By T. Scott Sewitch, Ph.D.
Beacon Behavioral Services

Men and women often enter into marriage with hopes of receiving unconditional and unlimited love and attention from a partner who lives only to meet their every need. It usually doesn’t take too long for both husband and wife to realize that these initial expectations were something of a fairy tale, and that the person sharing their bed and breakfast table is a separate individual with their own needs, attitudes and behavior patterns. How we deal with that initial shock and disappointment will often determine the future course of our marriage – whether it will be based on mutual affection and respect, or a battleground of ongoing bickering and conflict.

All too often the effort to get our needs met in a marriage degenerates into conflict, with each person digging in and holding their position through a long series of power struggles. These relationships are marked by various negative change strategies, such as arguing, yelling, belittling and withholding. Obviously, this cannot work. People do not get their needs met in this way. No one can actually “win” an argument or power struggle in a marriage. Usually these battles result in a standoff of one sort or another. But, even if one person appears to have “won,” the unhappy reality is that they have defeated their own life partner. Further, the “loser” is left feeling hurt and resentful, and it is only a matter of time before they will try to even the score…and the battle continues. “…What goes around comes around.”

That phrase, while describing the essence of a conflict-filled relationship, also points the way to the solution. That is, the “vicious cycle” of conflict can be changed into a “positive cycle” of mutual caring and respect.

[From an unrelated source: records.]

First-principles data

With r²SCAN, we obtain for ThCoIr₂Si₂ (Cmmm) a formation energy of -0.89 eV/atom.
Calculations on Ca₄GeSeS₄ (I4) with HSE yield a formation energy of -1.85 eV/atom.
With r²SCAN, we obtain for NaMgSb (P4/nmm) a formation energy of -0.66 eV/atom.
With r²SCAN, we obtain for Th₂GeAs (P4/mmm) a formation energy of -1.28 eV/atom.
Calculated properties

Q: What does HSE06 ΔSCF on r²SCAN+rVV10 geometries give for a Hf atom (in Cl2HfO; bonded to O and 2 Cl, and to 2 O of the surface) of the adsorbed product of the step O-HfCl3* + O → O-HfOCl2* + Cl (earlier: HfCl4 binds at O-H and loses Cl as HCl) on α-cristobalite SiO<sub>2</sub>(101) surface with 4.9 single silanol groups per nm² (coverage 0.61 per nm²) (remark: its lab check passed, but had no case like this; its calibration, in a metal, may not carry over; the product may have lower forms; less sure, as electrons probably drifted into a level that the hole pulls down; less sure for a transition metal in a compound)?
A: The binding energy E<sub>b</sub> of the hafnium 4f7/2 level with respect to the vacuum level of the surface without adsorbates (calibrated to one measured line) is 23.15 eV.

Task: estimate the optB88-vdW//r²SCAN+rVV10 result for the reaction RuCpEt(CO)2 → C9H9O2Ru* + H* (by C-H scission; RuCpEt(CO)2 = dicarbonyl(cyclopentadienyl)(ethyl)ruthenium) at a full inhibitor layer of aniline (bound by aniline → C6H6N* + ½ H2; 1.9 per nm²) on bare (0001) face of ruthenium (1.57 nm² cell) (remark: not checked against measurements; a higher saddle may lie on the way; an unconfirmed saddle).
Answer: saddle-point energy relative to the isolated reactants -0.85 eV, activation energy from the adsorbed state 0.59 eV and increase in TS energy caused by the inhibitor, relative to the uninhibited surface, each at its best site 1.38 eV

Q: What does PBE0-D3(BJ)/SMD//B3LYP-D4 give for H<sub>2</sub>O + Zn(OH)(OGa(OH)<sub>2</sub>(H<sub>2</sub>O))(H<sub>2</sub>O)<sub>2</sub> = Ga(OH)<sub>3</sub>(H<sub>2</sub>O) + Zn(OH)<sub>2</sub>(H<sub>2</sub>O)<sub>2</sub> (aqueous, left to right) (undissociated molecules at 1 mol/L in pure water, no explicit solvent) (remark: checked against only a few measurements)?
A: The Gibbs free energy change for the reaction at 25 °C is 70.6 kJ mol⁻¹.

Task: estimate the TASK result for amorphous InGaZnO4 (cooled at 270 K/ps) (remark: a learned potential made the glass; not checked against measurements).
Answer: average effective electron mass 0.300 m_0

Task: estimate the detailed balance with unit sticking on optB88-vdW//rev-vdW-DF2 result for CH<sub>4</sub> on the (110) surface of molybdenum (remark: the same calculation in rev-vdW-DF2 missed its lab check on binding energies).
Answer: common logarithm of the desorption rate coefficient k<sub>des</sub> in s⁻¹ at 200 °C 10.8, common logarithm of the desorption rate coefficient k<sub>des</sub> in s⁻¹ at 300 °C 10.9 and common logarithm of the desorption rate coefficient k<sub>des</sub> in s⁻¹ at 400 °C 11.0

Task: estimate the scalar-relativistic MP2 result for a two-atom system of uncharged Ru and Pt in free space (lowest electronic state found, spin-unrestricted) (remark: unlike r2SCAN's).
Answer: number of excess majority-spin electrons at a distance of 1.4 Å 0.00 and number of excess majority-spin electrons at a distance of 1.8 Å 2

Q: What does optB88-vdW//rev-vdW-DF2 give for NiP<sub>3</sub> in Im-3 (remark: not checked against measurements)?
A: The enthalpy of formation at 298 K from solid Ni and black phosphorus (harmonic approximation) is -0.291 eV per atom.

Q: What does HSE06 give for a Co substitutional on In (Co<sub>In</sub>) in bixbyite In<sub>2</sub>O<sub>3</sub> in Ia-3 (charge 0, spin 2, on the In site with 6 O at a mean 2.18 Å, about S6 symmetry, nucleus: In with 6 O at 2.13 to 2.23 Å, 3.31 Å from the atom with the most spin, mean of 6 alike)?
A: The ¹¹⁵In nuclear quadrupole coupling constant is 115 MHz, the electric field gradient asymmetry parameter is 0.85 and the Voronoi atomic spin population ρ is 0.001 electrons.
Simulation summary

crystal	symmetry	system	method	remark	result
YScTe	P4/nmm	-	SG4	-	energy of formation -0.98 eV per atom
Li2CdSTe	P3m1	-	PET-OMat-S (machine-learned potential)	-	energy of formation -0.88 eV per atom
K2Se5	C2/m	-	r2SCAN+D3(BJ)	-	computed band gap 0.90 eV
W$_{2}$CrMn	Fm$\bar{3}$m	-	MACE-MPA-0 (machine-learned potential)	-	shear modulus (Hill average) 107.0 GPa; Young's modulus (Hill average) 288.4 GPa; elastic constant C11 442.5 GPa; elastic constant C12 252.9 GPa; elastic constant C44 116.0 GPa; Poisson's ratio (Hill average) 0.348
ordered In$_{0.6}$Al$_{0.4}$As$_{0.4}$Sb$_{0.6}$	Cm	-	r2SCAN	-	lattice constant a 14.57 Å; lattice constant b 4.389 Å; lattice constant c 10.78 Å; density 5.062 g/cm³; mean distance to the nearest neighbour 2.609 Å; β of the conventional cell 119.6 °
SnPtS$_{2}$Te$_{2}$	P2/m	(001) plane strained biaxially by +2.4%	rev-vdW-DF2	-	density of states within about 0.2 eV of the Fermi level 0.192 states/eV per atom; energy relative to the unstrained cell 6.224 meV/atom; mean in-plane stress, positive in tension 1.649 GPa
Rh$_{4}$CuAl$_{3}$	R$\bar{3}$m	-	PBEsol	-	energy of formation -0.85 eV per atom
YbCoIn2	Cmcm	-	r2SCAN	doubtful	energy of formation -0.23 eV per atom
TaCrNi$_{6}$	Pmm2	-	r2SCAN	-	net moment 0.00 μB per atom
ordered KAl$_{0.5}$Ga$_{0.5}$Se$_{2}$	C2	C2 ordered phase, 100% dissimilar pairs	HSE12s	-	computed band gap 3.62 eV
K2NiF4-type rubidium tetrafluorozincate	-	-	r2SCAN	-	computed band gap 5.12 eV
CrCo7	P4/mmm	-1.5% biaxial strain in the (001) plane	MEAM (force field)	-	volume 10.9 Å³ per atom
First-principles data

When a film of HfO2(100) [P42/nmc] on MnTiO3(01-12) [R-3] is calculated with r2SCAN+rVV10 with HSE06 band edges, the VBM of the film relative to the substrate is -1.67 eV and the CBM of the film relative to the substrate is 1.27 eV.
We ran r2SCAN+rVV10 on Na(110) on WSi-ended W5Si3(110) (W5Si3 structure) and found that its work of interfacial separation per unit area is 1.51 J m-2, its work of adhesion (capped at twice the metal surface energy) is 0.53 J m-2, its Young contact angle θ_Y is 0 degrees and its interface distance d_int is 2.28 angstrom.
When a film of HfZrO4(001) [P21] [ferroelectric hafnia (100)] on Ba2ZrS4(001) [I4/mmm] is calculated with r2SCAN+rVV10 with HSE06 band edges, the VBM of the film relative to the substrate is -2.09 eV and the CBM of the film relative to the substrate is 2.26 eV.
When the interface between Si0.9Al0.1O1.67N0.19 and 4H-SiC is calculated with r2SCAN with hybrid band edges (remark: a learned potential made the glass; this method failed a lab check: barrier for electrons), the conduction band offset (insulator relative to the semiconductor) is 2.73 eV.
When P21/m TiS3(001) on I4/mmm CaO2(001) is calculated with r2SCAN+rVV10, the interface separation energy is 0.39 J m-2, the shortest interatomic distance across the interface is 3.19 angstrom and the interfacial dipole shift is 0.11 eV.
We ran r2SCAN+rVV10 with HSE06 band edges on a film of Bi2Se3(0001) [R-3m] on Ba2HfS4(001) [I4/mmm] and found that its VBM of the film relative to the substrate is -0.48 eV.
When the Sr2TiO4(001) (K2NiF4 structure)/W(110) interface is calculated with r2SCAN+rVV10 (remark: the interface didn't stay intact; this method failed a lab check: a work of adhesion's change between two substrates), the work of interfacial separation per unit area is 1.44 J m-2, the work of adhesion (capped at twice the metal surface energy) is 1.44 J m-2 and the Young contact angle θ_Y is 129 degrees.
We ran r2SCAN meta-GGA on amorphous Si2Tb2O7 on monolayer WSe2 (remark: a learned potential made the glass; this method failed its lab check) and found that its volumetric mass density of the gate dielectric is 5.251 g/cc and its insulator ε_∞ is 2.980.
We ran r2SCAN+rVV10 with HSE06 band edges on P63/mmc MoS2(0001) on 4H SiC(0001)A (remark: this method missed its lab check) and found that its CBM of the film relative to the substrate is -0.87 eV.
When a film of SrTiO3(110) [Pm-3m] on AgAlO2(10-10) [P63/mmc] is calculated with r2SCAN+rVV10 with HSE06 band edges, the VBM of the film relative to the substrate is -1.72 eV and the CBM of the film relative to the substrate is -1.26 eV.
We ran r2SCAN+rVV10 on GaSe(0001) [P63/mmc] covered by GeS(100) [Pnma] and found that its interface separation energy is 0.28 J m-2, its shortest interatomic distance across the interface is 3.41 angstrom and its interfacial dipole shift is 0.09 eV.
We ran r2SCAN with HSE06 band edges on CoSi on InAlP2(110) (remark: this method failed a lab check: a barrier's change between two contacts on one III–V crystal; this method failed a lab check: a barrier's change between two nitrides or other such compounds on Si or Ge) and found that its electron barrier height is 1.10 eV and its hole barrier height is 1.13 eV.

crystal & symmetry & theory & V/N [Å³/atom] \\
\hline
ZrGaGe & Cmcm & r2SCAN meta-GGA & 18.2 \\
CoSbSe₃ & #62 & r2SCAN+rVV10 & 21.3 \\
Ag₆Zn₅ & #12 & r2SCAN meta-GGA & 16.2 \\
Ti2Cr3Si & P63/mmc & r2SCAN meta-GGA & 13.2 \\
Y₇Pd₂Se₂ & #44 & r2SCAN meta-GGA & 25.8 \\
LiCaMgGa & F-43m & r2SCAN meta-GGA & 21.4 \\
Cd₃PI₂Cl & #6 & r2SCAN+rVV10 & 33.3 \\
Nb4WSe10 & R3m & r2SCAN+rVV10 & 22.1 \\
Ce2Re3Si5 & P4/mnc & r2SCAN meta-GGA & 17.0 \\
Zr6Ir7Ga16 & Fm-3m & r2SCAN meta-GGA & 16.2 \\
LaPd5Al2 & Immm & r2SCAN meta-GGA & 17.6 \\
Ti₅Al₂Sn & #140 & r2SCAN meta-GGA & 17.6 \\
Cu₄ZnIn & #216 & r2SCAN meta-GGA & 13.7 \\
CsScSe4 & P4/nbm & r2SCAN+rVV10 & 27.2 \\
Te₁₇Se₁₂ & #1 & r2SCAN+rVV10 & 34.7 \\
Li3LaU2Se6 & C2/m & r2SCAN meta-GGA & 25.2 \\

DFT results

We ran DFT-r2SCAN on LiFeMo₂O₈ (P1̄, No. 2) and found that its net magnetization is 0.00 μB per atom. We ran DFT-PBEsol on YFe3GaBi (P-6m2) (remark: not the ground state) and found that its net magnetization is 0.90 μB per atom.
Q: What does r2SCAN give for an In atom (bonded to 6 O; 3.36 Å from the defect) (the lower in coupling of 2 such) at an O vacancy holding two H (charge 0; as two H on metals; the missing O was bonded to 2 Ga and 1 Zn; nearest metals Ga at 1.9 Å, Zn at 2.1 Å, Ga at 2.2 Å, In at 3.4 Å and Ga at 3.7 Å) in low-density a-InGaZnO4 model with ρ = 5.24 g·cm⁻³ (remark: such values missed their lab check, which had only other elements; a learned potential made the glass)?
A: The ¹¹⁵In NMR quadrupolar coupling parameter C_Q is -276 MHz and the EFG asymmetry parameter η is 0.70.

Simulation summary

formula & space group & functional & remark & result & experimental value \\
\hline
AlPtMo & F-43m & r²SCAN & the magnetic order is undecided & largest atom-resolved magnetic moment 0.80 Bohr magnetons; magnetization 0.21 T; abs(P(E$_{F}$)) 86 %; lowest energy among non-FM spin configurations, referenced to FM 3 meV per magnetic atom & - \\
Fe$_{2}$HoBaO$_{5}$ & P4/mmm & r²SCAN & 4f moments left out & largest atom-resolved magnetic moment 3.54 Bohr magnetons; magnetization 0.00 T; lowest energy among non-FM spin configurations, referenced to FM -183 meV per magnetic atom & - \\
Ga$_{3}$Mo & I4/mmm & r²SCAN & - & largest atom-resolved magnetic moment 0.80 Bohr magnetons; magnetization 0.00 T; abs(P(E$_{F}$)) 0.0 %; lowest energy among non-FM spin configurations, referenced to FM -8 meV per magnetic atom & - \\
Pb$_{3}$La$_{5}$C & P6$_{3}$/mcm & r²SCAN & - & largest atom-resolved magnetic moment 0.14 Bohr magnetons; magnetization 0.05 T; abs(P(E$_{F}$)) 41 % & - \\
ScU$_{2}$B$_{6}$C$_{3}$ & P6/mmm & r²SCAN & - & largest atom-resolved magnetic moment 1.56 Bohr magnetons; magnetization 0.00 T; abs(P(E$_{F}$)) 0.0 %; lowest energy among non-FM spin configurations, referenced to FM -33 meV per magnetic atom & - \\
MgScGe & Pnma & r²SCAN & - & largest atom-resolved magnetic moment 0.21 Bohr magnetons; magnetization 0.09 T; abs(P(E$_{F}$)) 11 %; lowest energy among non-FM spin configurations, referenced to FM 6 meV per magnetic atom & - \\
lithium tetrafluoronickelate(II) & Imma & r²SCAN+U & - & largest atom-resolved magnetic moment 1.74 Bohr magnetons; magnetization 0.00 T; lowest energy among non-FM spin configurations, referenced to FM -1 meV per magnetic atom & - \\
IrRh$_{2}$CoS$_{6}$ & R-3 & r²SCAN & - & largest atom-resolved magnetic moment 2.16 Bohr magnetons; magnetization 0.00 T; abs(P(E$_{F}$)) 0.0 %; lowest energy among non-FM spin configurations, referenced to FM -24 meV per magnetic atom & - \\
skutterudite EuRu$_4$P$_{12}$ & - & r²SCAN & - & largest atom-resolved magnetic moment 6.65 Bohr magnetons; magnetization 0.30 T; abs(P(E$_{F}$)) 50 %; lowest energy among non-FM spin configurations, referenced to FM 7 meV per magnetic atom & saturation moment per atom 0.35 μB (filled skutterudite, single crystal, 2 K, near saturation at 0.3 T) \\
Mn$_{2}$SbI & R-3m & r²SCAN+rVV10 & - & largest atom-resolved magnetic moment 4.30 Bohr magnetons; magnetization 0.00 T; lowest energy among non-FM spin configurations, referenced to FM -101 meV per magnetic atom & - \\
FeUB$_{2}$ & Pnma & r²SCAN & - & largest atom-resolved magnetic moment 1.53 Bohr magnetons; magnetization 0.38 T; abs(P(E$_{F}$)) 46 % & - \\
CoUC$_{2}$ & P4/nmm & r²SCAN & - & largest atom-resolved magnetic moment 1.01 Bohr magnetons; magnetization 0.00 T; abs(P(E$_{F}$)) 0.0 %; lowest energy among non-FM spin configurations, referenced to FM -39 meV per magnetic atom & - \\
SrCu2O3 & Pmmm & r²SCAN & - & largest atom-resolved magnetic moment 0.54 Bohr magnetons; magnetization 0.00 T; abs(P(E$_{F}$)) 0.0 %; lowest energy among non-FM spin configurations, referenced to FM -50 meV per magnetic atom & - \\
Hg$_{4}$YNa$_{3}$ & Im-3m & r²SCAN & the magnetic order is undecided & largest atom-resolved magnetic moment 0.25 Bohr magnetons; magnetization 0.00 T; abs(P(E$_{F}$)) 0.0 % & - \\
BaHoNi2O6 & P4/mmm & r²SCAN & 4f moments left out & largest atom-resolved magnetic moment 0.70 Bohr magnetons; magnetization 0.11 T; abs(P(E$_{F}$)) 96 %; lowest energy among non-FM spin configurations, referenced to FM 30 meV per magnetic atom & - \\
CoSr$_{2}$SbO$_{6}$ & I4/mmm & r²SCAN+U & - & largest atom-resolved magnetic moment 2.98 Bohr magnetons; magnetization 0.00 T; lowest energy among non-FM spin configurations, referenced to FM -68 meV per magnetic atom & - \\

Simulation summary

- hydrogenated a-SiCN containing 39 atom % H (Si36N22C28H54 supercell), reaction Si-H + H2 → Si-H + H2 of one molecule with one Si-H bond, attack at Si bearing 1 H and 3 N, leaving H attached to 1 Si, at one 1.46 Å bond selected for a low-energy product: r2SCAN+rVV10 (remark: the glass is a bond-switching model) zero-point contribution to the precursor-state energy (referenced to the gas-phase molecule and pristine glass) 0.07 eV
- borophosphosilicate glass with three B and two P to 14 Si (modelled as Si28B6P4O75), reaction P=O + NH3 → P(NH2)-OH of one molecule with one P=O bond, at one 1.45 Å bond picked as typical, with the attacked P bonded to O at 1.45, O at 1.56, O at 1.56 and O at 1.58 Å, and the double bond's O to 1 P: r2SCAN+rVV10 (remark: the glass is a bond-switching model; other bonds change too) zero-point contribution to the precursor-state energy (referenced to the gas-phase molecule and pristine glass) 0.19 eV
- amorphous SiO2 of low density, reaction Si-O + H2O → Si-OH + H-O of one molecule with one Si-O bond, at one 1.63 Å bond picked for a low transition state, with the attacked Si bonded to 4 O, and the leaving O to 2 Si at an angle of 125° to the bond: r2SCAN+rVV10 (remark: the glass is a bond-switching model) zero-point contribution to the precursor-state energy (referenced to the gas-phase molecule and pristine glass) 0.11 eV, ZPE correction to the barrier measured from the separated reactants (free gas and empty glass) -0.01 eV, zero-point energy correction to the reaction energy (relative to the free gas and the empty glass) 0.11 eV
- low-k organosilicate glass (SiCOH) with a 2:3 CH3:Si ratio (Si27C18O45H54 supercell), reaction Si-CH3 + H2O → Si-OH + CH4 of one molecule with one Si-CH3 bond, for one representative 1.84 Å Si–C bond, attacked Si coordinated by 3 O and 1 C, leaving C by 3 H and 1 Si, at 109°, 110° and 113° to the breaking bond: r2SCAN+rVV10 (remark: the glass is a bond-switching model) zero-point contribution to the precursor-state energy (referenced to the gas-phase molecule and pristine glass) 0.09 eV, ZPE correction to the barrier measured from the separated reactants (free gas and empty glass) -0.03 eV, ΔE_ZPE for the reaction of the free gas with the empty glass, with the by-product removed to the gas phase 0.02 eV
Compound; Theory; Shortest Al-Ni distance (adsorbate Al, surface Ni) [angstrom]; Shortest adsorbate-surface Al-Al bond length [angstrom]; Shortest Cl-Al distance (adsorbate Cl, surface Al) [angstrom]; Maximum C–C bond distance in the adsorbate [angstrom]; r_max(Al–C), adsorbate-internal bonds [angstrom]; r(Al–Cl) within the adsorbate [angstrom]
AlCpCl adsorbed on Al/Ni-terminated NiAl(110); rev-vdW-DF2; 2.41; 2.84; 2.53; 1.46; 2.20; 2.29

[PBEsol] Ge3Si3N8 (space group P-6), Ga substituting for Si, 1 in 6: theoretical maximum gap around the Fermi energy = 3.192 eV, theoretical energy gap between occupied and unoccupied states = 0.000 eV
[r2SCAN] GeSi2 (space group P-1), As at the Ge position (next to 1 Ge and 3 Si), 1 in 8: theoretical maximum gap around the Fermi energy = 0.444 eV, theoretical energy gap between occupied and unoccupied states = 0.000 eV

First-principles data

Sc4PtCu2Ga [R-3m]; TM; density of states within about 0.2 eV of the Fermi level 0.714 states/eV per atom
V2CrFe [Fm-3m], +1.5% shear deformation between [110] and [001]; HSE; density of states within about 0.2 eV of the Fermi level 0.218 states/eV per atom; mean Fermi velocity 4.303 10⁵ m/s; energy relative to the unstrained cell 0.921 meV/atom; shear stress 1.712 GPa
La2Pt5Si2 [P4/mmm], lattice parameters set to Y2Pt5Si2 values; r²SCAN (remark: doubtful); density of states within about 0.2 eV of the Fermi level 0.454 states/eV per atom
Ti2Pd3NiGe3 [Amm2], -1.5% biaxial strain parallel to (001); GGA-PBEsol; density of states within about 0.2 eV of the Fermi level 0.934 states/eV per atom; energy relative to the unstrained cell 5.614 meV/atom; mean in-plane stress, positive in tension -3.784 GPa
First-principles data

At the r2SCAN level, monoclinic CaTbGe₃ (P2₁/m) shows a modulus of rigidity (G) of 32 GPa and a tensile modulus of 82 GPa.

According to r2SCAN, rhombohedral CuBe₃AlO₅ (R3̄m) has a modulus of rigidity (G) of 126 GPa and a tensile modulus of 314 GPa.

At the r²SCAN+rVV10 level, monoclinic CsLiO (P2₁/c) shows a modulus of rigidity (G) of 13 GPa and a tensile modulus of 33 GPa.

At the r²SCAN+rVV10 level, monoclinic TeSe₅ (C2) shows a modulus of rigidity (G) of 12 GPa and a tensile modulus of 31 GPa.

At the r²SCAN+rVV10 level, FrSbS3 (P21) shows a modulus of rigidity (G) of 9 GPa and a tensile modulus of 23 GPa.

According to r²SCAN+rVV10, LiMg2Al9Sb8Te4 (I222) has a modulus of rigidity (G) of 24 GPa and a tensile modulus of 61 GPa.

At the r²SCAN+rVV10 level, Tl2Mg3Te4 (P-3m1) shows a modulus of rigidity (G) of 18 GPa and a tensile modulus of 45 GPa.

According to r²SCAN+rVV10, monoclinic K₂W₇S₁₆ (Pc) has a modulus of rigidity (G) of 16 GPa and a tensile modulus of 40 GPa.

At the r2SCAN level, inverse perovskite lithium barium fluoride shows a modulus of rigidity (G) of 49 GPa and a tensile modulus of 122 GPa. In experiments on it, the shear modulus is 45.78 GPa (single crystal, 293 K, Hill average of single-crystal constants, ultrasonic pulse).

At the r²SCAN+U level, inverse spinel cobalt ferrite (P4₁22) shows a modulus of rigidity (G) of 72 GPa and a tensile modulus of 193 GPa.

At the r2SCAN level, monoclinic Sc₄Zr₅W₂C₈ (C2/m) shows a modulus of rigidity (G) of 88 GPa and a tensile modulus of 214 GPa.

At the r²SCAN+U level, rhombohedral GaCrO₃ (R32) shows a modulus of rigidity (G) of 116 GPa and a tensile modulus of 299 GPa.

Calculated properties

alpha-GaN, interstitial O atom (O(i)), charge -1, spin 1/2, about Cs symmetry, nucleus: Ga with 1 O at 1.80 Å and 3 N at 1.93 to 1.94 Å, 3.13 Å from the atom with the most spin
functional: HSE
remark: this charge is never the stable one
⁶⁹Ga nuclear quadrupole coupling eQV_zz/h: 39.2 MHz
ηQ: 0.46
site spin magnetisation (Voronoi-cell integration): -0.005 electrons
l = 0 projected spin population in the atom's PAW sphere: -0.002 electrons
atomic p spin population ρp (PAW sphere): -0.004 electrons
Nd↑ − Nd↓ in the atom's PAW sphere: 0.001 electrons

First-principles data

Q: What does transition-state theory on r2SCAN+rVV10 give for the etch step (*O)3SiH + HF(g) + H2O(g) → (*O)3SiF + H2(g) + H2O(g) (HF replacing H, with H2O as the proton's relay) on α-cristobalite SiO2(101) with 4.9 Si-H per nm² (1.63 nm² cell) (remark: this method missed its lab check on barriers)?
A: The log10 of the elementary-step rate constant in s⁻¹ from the adsorbed state at T = 25 °C is -7.4, the log10 of the elementary-step rate constant in s⁻¹ from the adsorbed state at T = 250 °C is 0.4 and the log10 of the elementary-step rate constant in s⁻¹ from the adsorbed state at T = 600 °C is 4.5.

Task: estimate the HSE06 (relaxed in HSE06) result for interstitial O2 in low-density a-InGaZnO4 (5.53 g/cm³) (at a site beside a void where it rests at charge 0 as a triplet O2 molecule, with O bonded to no metal, and O bonded to no metal) (remark: a learned potential made the glass; not checked against measurements, and a related check on crystals missed; one site in one model; includes a lasting rearrangement of the glass).
Answer: U_eff 0.74 eV

Task: estimate the PBEsol ΔSCF on r2SCAN+rVV10 geometries result for a surface N atom (bonded to H and 2 Hf, and to Mo of the adsorbate; level with the adsorbate-free surface's top heavy atom) beside the adsorbed product of the step N-H* + MoO2Cl2 → N-MoO2Cl* + HCl on aminated (001)-oriented monoclinic HfO2 with surface densities of 3.8 nm⁻² for bridging NH2 and 3.8 nm⁻² for bridging OH (coverage 0.95 per nm²) (remark: its lab check passed, but had no case like this; the surface is metastable, as it has a lower form; the product may have lower forms).
Answer: BE(N 1s) relative to E_vac of the surface prior to adsorption (single-line experimental calibration) 401.23 eV

Task: estimate the transition-state theory on rev-vdW-DF2//r2SCAN+rVV10 result for the reaction benzotriazole → C6H5N3* (with its ring open) on clean Ru(0001) (1.01 nm² cell, gas at 10 Pa) (remark: this method missed its lab check on sticking probabilities).
Answer: log10 of the net rate per site in s⁻¹ at 150 °C, ignoring competing reactions 4.4, log10 of the net rate per site in s⁻¹ at 250 °C, ignoring competing reactions 4.3, log10 of the net rate per site in s⁻¹ at 350 °C, ignoring competing reactions 4.3 and log10 of the net rate per site in s⁻¹ at 450 °C, ignoring competing reactions 4.3

Q: What does ωB97M-V//r2SCAN+rVV10 give for acetic acid adsorbed on Si(100)-(2×1), with one F on each dimer atom (coverage 0.85 per nm², reacted: 1 of its O on 1 Si, 1 of its C on 1 Si, inserted into a surface bond, and in the surface 1 Si-Si bond opened) (remark: not checked against measurements; other products may be lower)?
A: The energy of reactive adsorption from the gas phase, negative for exothermic adsorption is -1.61 eV.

This can happen when both partners begin using positive change strategies. Positive change in a relationship comes about when both people give up on the notion that they can coercively demand that their needs be met, and instead focus on meeting their partner’s needs. If people freely give to each other in this way, both get their needs met.

This is a powerful change and it can work wonderfully well. But, it can be difficult to give up long practiced patterns of arguing and demanding in an effort to get what you need. To help yourself make a positive change, try to remember that putting out a lot of hostile negativity makes it quite likely that hostile negativity is exactly what will be coming back to you. However, if you make the effort to be caring and giving to your partner, you are strongly encouraging them to act that way toward you. “….What goes around comes around.”